Chief Communications Officer

University Relations

Nov 29, 2005

Contact: Jennifer Hollingshead
Office: (573) 882-0601
E-mail: hollingsheadj@umsystem.edu

University of Missouri Will Not Pursue Guaranteed Tuition; Alternative Proposal to be Discussed with UM Board of Curators

University of Missouri President Elson S. Floyd said today that he will continue searching for ways to keep tuition increases stable and predictable but he will not recommend locking tuition rates for four or five years for incoming freshmen.

Instead, President Floyd will discuss a new tuition proposal at the Dec. 1-2 University of Missouri Board of Curators meeting in Kansas City. Under the new proposal, the University would hold tuition increases at the rate of inflation so long as state financial support also keeps pace with inflation. For a complete description, please visit the following Web site: http://www.umsystem.edu/ums/news/releases/NewTuitionProposal.pdf.

President Floyd toured the state from August to October to hear what Missourians had to say about tuition costs. Making 19 stops in communities including West Plains, Hannibal, Marceline, Lebanon, Springfield, Kansas City and St. Louis, Floyd fielded a variety of questions and comments about the possibility of locking tuition for incoming freshmen to curb large and unpredictable increases.

“I have said from the beginning that guaranteeing tuition was not an idea that I would support without Missourians’ stamp of approval,” President Floyd said. “While some, especially parents, liked the idea of guaranteed tuition as a way to budget with greater confidence, I more frequently heard challenges to the concept.”

Students and student groups on the four University of Missouri campuses generally opposed the concept of guaranteed tuition, predicting that costs could increase too steeply for each incoming class.

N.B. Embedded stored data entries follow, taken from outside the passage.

These calculated values have been blurred a little, so none is exact.

The approximate r²SCAN functional places the unrelaxed work of separation for largely disordered Sr<sub>3</sub>Mo/Al<sub>2</sub>O<sub>3</sub>, interfacial oxygen 4.5 nm⁻² (remark: a learned potential made the glass) at 2.98 J/m^2.
Based on approximate HSE06 + SOC, the ΔE<sub>c</sub> (In<sub>0.625</sub>Al<sub>0.3125</sub>Ga<sub>0.0625</sub>As<sub>0.8125</sub>Sb<sub>0.1875</sub> relative to GaSb) for the junction between GaSb and In<sub>0.625</sub>Al<sub>0.3125</sub>Ga<sub>0.0625</sub>As<sub>0.8125</sub>Sb<sub>0.1875</sub> on GaSb(001) is estimated at about -0.63 eV.
With the approximate HSE06 functional, the band offset shift (Si<sub>0.5</sub>Ge<sub>0.5</sub> − Ge) for Sn_Ge or Sn_Si at the Si<sub>0.5</sub>Ge<sub>0.5</sub>/Ge(001) heterointerface (impurity sheet density 1.55×10¹⁴ cm⁻²) (remark: the alloy is an ordered stand-in) works out to about 0.0 eV.
Our approximate HSE06 estimate of the pair binding energy (positive if bound) for neutral defects for the Li<sub>Ga</sub>–Ge<sub>Ga</sub> pair in wurtzite GaN (P6<sub>3</sub>mc) is about 4.12 eV.
For the v<sub>As</sub>–B<sub>Ga</sub> pair in zinc-blende GaAs (F-43m) (remark: B_Ga–v_As can rearrange into a lower defect; v_As can rearrange into a lower defect), the pair binding energy (positive if bound) for Fermi level in the middle of the gap expected from approximate HSE06 is 0.1 eV.
For the ΔE<sub>c</sub> (phosphorene relative to PbFI) for monolayer phosphorene stacked on monolayer PbFI, the approximate r²SCAN+rVV10 with HSE06 band edges value is about 0.07 eV.
This section concerns GaAs on Ge(001) with P incorporated on Ge sites at the interface (impurity sheet density 1.55×10¹⁴ cm⁻²), whose ΔE (substituting for Ge in Ge atomic layer 2, relative to the main interface site) in approximate HSE06 is about 0.03 eV.
For the Li interstitial at the interface between Ge and the Si(111) substrate (impurity sheet density 1.95×10¹⁴ cm⁻²), we find the approximate HSE06 ΔE<sub>seg</sub> (bulk Ge → interface) to be about -0.13 eV.
As for the Ta<sub>Hf</sub>–Si<sub>Hf</sub> pair in ferroelectric orthorhombic HfO<sub>2</sub> (remark: some electrons of Si_Hf–Ta_Hf(-4) may be the host's own; some electrons of Si_Hf–Ta_Hf(-6) may be the host's own; Si_Hf–Ta_Hf(-6) may not be converged; the host may rearrange around Si_Hf–Ta_Hf(-6); the host may rearrange around Si_Hf–Ta_Hf(-4)), the (4-/6-) transition level below the conduction band with approximate HSE06 comes out at about 0.08 eV.
A machine-learned model estimated all of the following values to approximate the stated functional; they are not calculations or measurements. Some random noise has been added.

This section concerns the tantalum–sulfur complex (Taᵢ–S_Si) in zincblende Si₀.₅Ge₀.₅ (F4̄3m, cubic, an ordered alloy), whose pair binding energy (positive = bound) for neutral pair from neutral constituents in surrogate HSE06 is about 1.2 eV.
Surrogate HSE06 puts the pairing energy (positive if bound) for neutral defects for a nearest-neighbor F_i–Cr_i pair in α-Ge at 1.3 eV.
With the surrogate r2SCAN functional, the relaxed work of separation (impurity left on the energetically preferred surface) for Sn(100) deposited over titanium at 8.2 atoms per nm² on Mo-terminated Mo2B(001) (remark: not checked against measurements) works out to 2.62 J/m2.
Note that the surrogate HSE06 interstitial-to-cluster binding energy for diamond-cubic Ge (Fd-3m) containing one nitrogen atom in an interstitial position attached to the C4V cluster (remark: all defects neutral) is about 3.0 eV.
The entry for Feᵢ–Agᵢ in diamond cubic elemental silicon (Fd3̄m, no. 227) records the surrogate HSE06 association energy (neutral defects, positive = bound) as about 0.3 eV.
Machine-learning estimates, not calculations

| Formula | Symmetry | Case | Theory | Remark | Result |
|---|---|---|---|---|---|
| InGaZnO4 | P2/m | Be on In's site next to O on In's site, an ordered alloy | surrogate HSE06 | shallow levels aren't counted | transition level above valence band (+2/+1) 0.35 eV |
| alpha-Al2O3 | R-3c | Cl at an interstitial site adjacent to substitutional Cu on the Al site | ML-predicted HSE06 | shallow levels aren't counted | location of ε(-1/-2) above the valence band edge 4.4 eV |
| bixbyite In2O3 | Ia-3 | vacancy on the In sublattice paired with the Ca_In substitutional defect at nearest-neighbour distance | ML-predicted HSE06 | - | binding energy of the -1 complex 0.55 eV |
| α-quartz SiO2 | - | P on Si's site next to interstitial Na | ML-predicted HSE06 | shallow levels aren't counted | charge transition level (0/-2) below the conduction band minimum 0.28 eV |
Surrogate-model predictions

ML-r²SCAN+rVV10 gives P-3m1 Ag2F(10-10) on Fm-3m Au(111) a W<sub>sep</sub> of 1.4 J m-2.

ML-r²SCAN+rVV10 predicts that Im-3m K(110) on R-3c TeO3(01-12) (remark: this method failed a lab check: work of separation) has a W<sub>sep</sub> of 2.9 J m-2.

ML-r²SCAN+rVV10 predicts that MgBr<sub>2</sub>(0001) on top of MgSe<sub>2</sub>(110) has a W<sub>sep</sub> of 0.2 J m-2.

ML-r²SCAN+rVV10 gives LaTe(100) on top of Yb(100) a W<sub>sep</sub> of 1.1 J m-2.

ML-r²SCAN+rVV10 predicts that C2/m Ni3Sn4(100) on Fm-3m LuN(100) (remark: this method failed a lab check: work of separation) has a W<sub>sep</sub> of 1.9 J m-2.

ML-r²SCAN+rVV10 gives Co2Si-structured Ni<sub>2</sub>Si(101) covered by CoAl(110) (remark: this method has passed no lab check, and failed one on pairs that react) a W<sub>sep</sub> of 3.7 J m-2.

ML-r²SCAN+rVV10 predicts that Ti<sub>8</sub>C<sub>5</sub>(0001) on top of Nb(111) has a W<sub>sep</sub> of 4.4 J m-2.

ML-r²SCAN+rVV10 gives Pbca PdS2(001) on I41/amd TiO2(112) a W<sub>sep</sub> of 0.5 J m-2.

Others, noting large cuts in recent years to state funding for higher education, questioned the University’s ability to lock its revenues and costs four years in advance.

“During my statewide tour, I found that Missourians understand guaranteeing stable tuition requires a special partnership between the state and the University,” President Floyd said. “I pledge to continue to work with state leaders to keep education costs as affordable, predictable and stable as possible.”